When Stephen Harper steps out on the world stage, he never fails to offend. Last week, he spoke before the Mother of all Parliaments. He praised David Cameron and Margaret Thatcher:
In his speech, Harper told Cameron how much he has admired the prime minister’s “determined efforts and your wise and principled leadership during these last few years as we have dealt with the difficult and critical issues facing our countries and the world issues which require the best of what has always made Britain unique and strong, and which you have plainly demonstrated.”
Of Thatcher, Harper noted what he called the late prime minister’s refusal to accept any thought of inevitable decline and did so “not as an expression of good cheer, but as a matter of resolve and action and so Britain rose once more.”
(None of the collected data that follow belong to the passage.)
Calculated properties

Crystal & Space group & System & Method & Remark & Result & measured \\
\hline
Li3NbO4 & Fmm2 & - & DFT-HSE06 & - & calculated smallest direct gap 3.16 eV & - \\
CaSiF6 & R3, No. 146 & - & DFT-r2SCAN & - & crystal density 2.96 g cm⁻³; energy relative to competing phases 66 meV per atom; cohesive energy 5.21 eV per atom & CaSiF6 (phase not stated): density = 2.66 g/cm³ (291 K) \\
iron cobalt hydride Fe3Co4H & I4/mmm, No. 139 & - & DFT-PBE & - & cell volume per atom 10.3 Å³ per atom & - \\
intermetallic Li3LaBi2 & P-3m1, No. 164 & - & DFT-r2SCAN & - & calculated energy gap 0.43 eV & - \\
barium tin oxide Ba3SnO & Imma, No. 74 & - & DFT-HSE06 & - & cell volume per atom 32.6 Å³ per atom & Ba3SnO (Pm-3m): volume = 32.34 Å³/atom (diffraction) \\
lithium beryllium arsenide LiBeAs & P4/nmm, No. 129 & gap: HSE06, wavelength: 589, thickness: 500 & r2SCAN with independent particles and HSE06's gap & - & polarization anisotropy of the absorption onset 0.31 eV; α(589 nm) 0.06 per μm; maximum theoretical power conversion efficiency (PCE) of a solar absorber layer 500 nm thick 5.7 %; high-frequency dielectric constant ε_∞ in the independent-particle approximation 8.43 & - \\
lanarkite-type Pb2O5Se & - & - & DFT-HSE06 & - & calculated energy gap 3.85 eV & - \\
demicheleite-(I) (BiSI) & Pnma, No. 62 & - & r2SCAN+rVV10 & - & crystal density 6.60 g cm⁻³; energy relative to competing phases -21 meV per atom; cohesive energy 2.86 eV per atom & density = 6.87 g/cm³ (298 K, X-ray) \\
cesium palladium selenide Cs2PdSe2 & Ibam, No. 72 & - & r2SCAN+rVV10 & - & magnetic moment 0.00 μB per atom & - \\
Os2RbO8Br & P6_3/mmc, No. 194 & - & r2SCAN+rVV10 & - & magnetic moment 0.00 μB per atom & - \\
TlAuC4N4 & C2/m, No. 12 & - & DFT-r2SCAN & - & cell volume per atom 20.8 Å³ per atom & - \\
barium cadmium arsenide Ba2CdAs2 & Cmc2_1, No. 36 & - & r2SCAN+rVV10 & - & DOS effective mass of electrons m_de 0.18 m_e; minimum directional electron effective mass 0.16 m_e; largest principal value of the conduction-band effective mass tensor 0.24 m_e; CB to CB+1 separation ΔE at the CBM k-point 0.89 eV; DOS effective mass m_d* for holes 0.54 m_e; minimum eigenvalue of the hole effective-mass tensor 0.24 m_e & - \\
AlOCl & Pmmn, No. 59 & - & r2SCAN+D4 & without LO-TO splitting & highest Γ-point phonon frequency 818 cm^-1 & - \\
SrGaGeH & P3m1 & - & DFT-PBE & - & formation energy per atom -0.48 eV per atom & - \\
NaGeSbO5 & C2/c, No. 15 & - & DFT-r2SCAN & - & DOS effective mass of electrons m_de 0.38 m_e; minimum directional electron effective mass 0.37 m_e; largest principal value of the conduction-band effective mass tensor 0.41 m_e; CB to CB+1 separation ΔE at the CBM k-point 3.01 eV; DOS effective mass m_d* for holes 3.60 m_e; minimum eigenvalue of the hole effective-mass tensor 1.81 m_e & - \\
NaAsTe2 & P2_1, No. 4 & - & GW (G₀W₀@r2SCAN) & - & calculated energy gap 1.52 eV & - \\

In2NP (No. 8) | PET-OMat-S (machine-learned potential) | energy of formation: -0.01 eV per atom
HgMnSSe (No. 8), on the lattice of HgZnSSe | HSE06 | mean distance to the nearest neighbour: 2.473 Å | mean distance from the Mn site to its 4 nearest neighbours: 2.460 Å
FeCo2Al3 (I4/mmm), I4/mmm order with 67% unlike pairs | HSE06 | density of states within about 0.4 eV of the Fermi level: 0.205 states/eV per atom
Hg3Zn2CdS3Se3 (No. 8) | HSE06 | density: 6.402 g/cm³ | mean distance to the nearest neighbour: 2.480 Å | lattice constant a: 15.45 Å | lattice constant b: 4.138 Å | lattice constant c: 9.908 Å | β of the conventional cell: 105.3 °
Computed values

DFT-PBEsol run on Al_3 cluster on the clean Ti-terminated TiN(111) surface, lowest total energy among the structures sampled, no cluster-surface reaction (remark: the same calculation in r2SCAN+rVV10 missed its lab check; the slab's magnetism may be an artefact) finished: binding energy per atom relative to isolated adatoms (positive = bound) = 0.44 eV, energy per atom above the bulk-metal reference = -0.49 eV, average binding energy per atom of the supported cluster, free-atom reference (positive = bound) = 4.30 eV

Simulation summary

Compound	System	Theory	net Bader charge of the reacting Cu atom at the TS [e]	net Bader charge of the reacting O atom at the TS [e]	net Bader charge of the reacting Hf atom at the TS [e]	net Bader charge of the reacting Cl atom at the TS [e]
clean Cu(111) surface	reaction [C2F3O2]* + HfCl4 → Cl* + [C2F3O2]HfCl3* at a full inhibitor layer of CF3COOH (bound by CF3COOH → C2O2F3* + ½ H2; 6.1 per nm²), less one molecule per cell,, 1.48 nm² supercell	r2SCAN+rVV10	0.12	-1.27	2.51	-0.57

Simulation summary

## SrMg6La5 (Immm), (001) surface, 8.4 Å film
hybrid DFT (HSE06) results
E_vac − E_F: 3.32 eV

## CrSb₃Se₄S₄ (C2/m)
rev-vdW-DF2 results
atomic volume: 23.9 Å3/atom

elemental silicon-I, B–vacancy pair (V_Si–B_Si), charge 0, spin 1/2, about Cs symmetry, nucleus: Si with 4 Si at 2.36 Å, 5.89 Å from the atom with the most spin
functional: PBEsol on HSE06 geometries
remark: the isotropic part lacks core polarization
isotropic hyperfine interaction with the ²⁹Si nucleus: -13.7 MHz
²⁹Si dipolar hyperfine coupling T (A∥ = a_iso + 2T): -1.19 MHz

He neglected to notice that he was speaking to British parliamentarians of all stripes -- and, thus, he left a bad taste in some mouths. John Spellar, the Labour Party's shadow minister for foreign and commonwealth affairs, told iPolitics' Colin Horgan:
“Saying how wonderful Margaret Thatcher is – he might have noticed that this was a controversial issue,” Spellar said Friday. “Now, of course he’s a conservative, but throughout the speech to be obsessing about how only Conservatives had the answer and therefore he and David Cameron were the right people, is not the way to do it.”
Spellar said it was “not prime ministerial,” and that a number of his Labour party colleagues expressed how “disappointed they were” with the address.
Thatcherism died in the economic meltdown -- five years before the Iron Lady. But, then, Harper has never been impressed by facts. But, more importantly, whether he is at the United Nations or at Westminster, Harper always trots out his most salient characteristic -- tunnel vision.
The rest of the world has his number. Spellar understands that Mr. Harper does not represent Canada's best and brightest:
“Canadian prime ministers in the past have had that broader perspective, so it’s not a case of saying ‘Here’s someone from Canada, they’re bound to be parochial’. That’s not the case at all,” he said. “It is that someone’s really not speaking for Canada, which is a G8 member, a G20 member, a major player in international affairs. And this wasn’t a speech from a big figure from a big country.”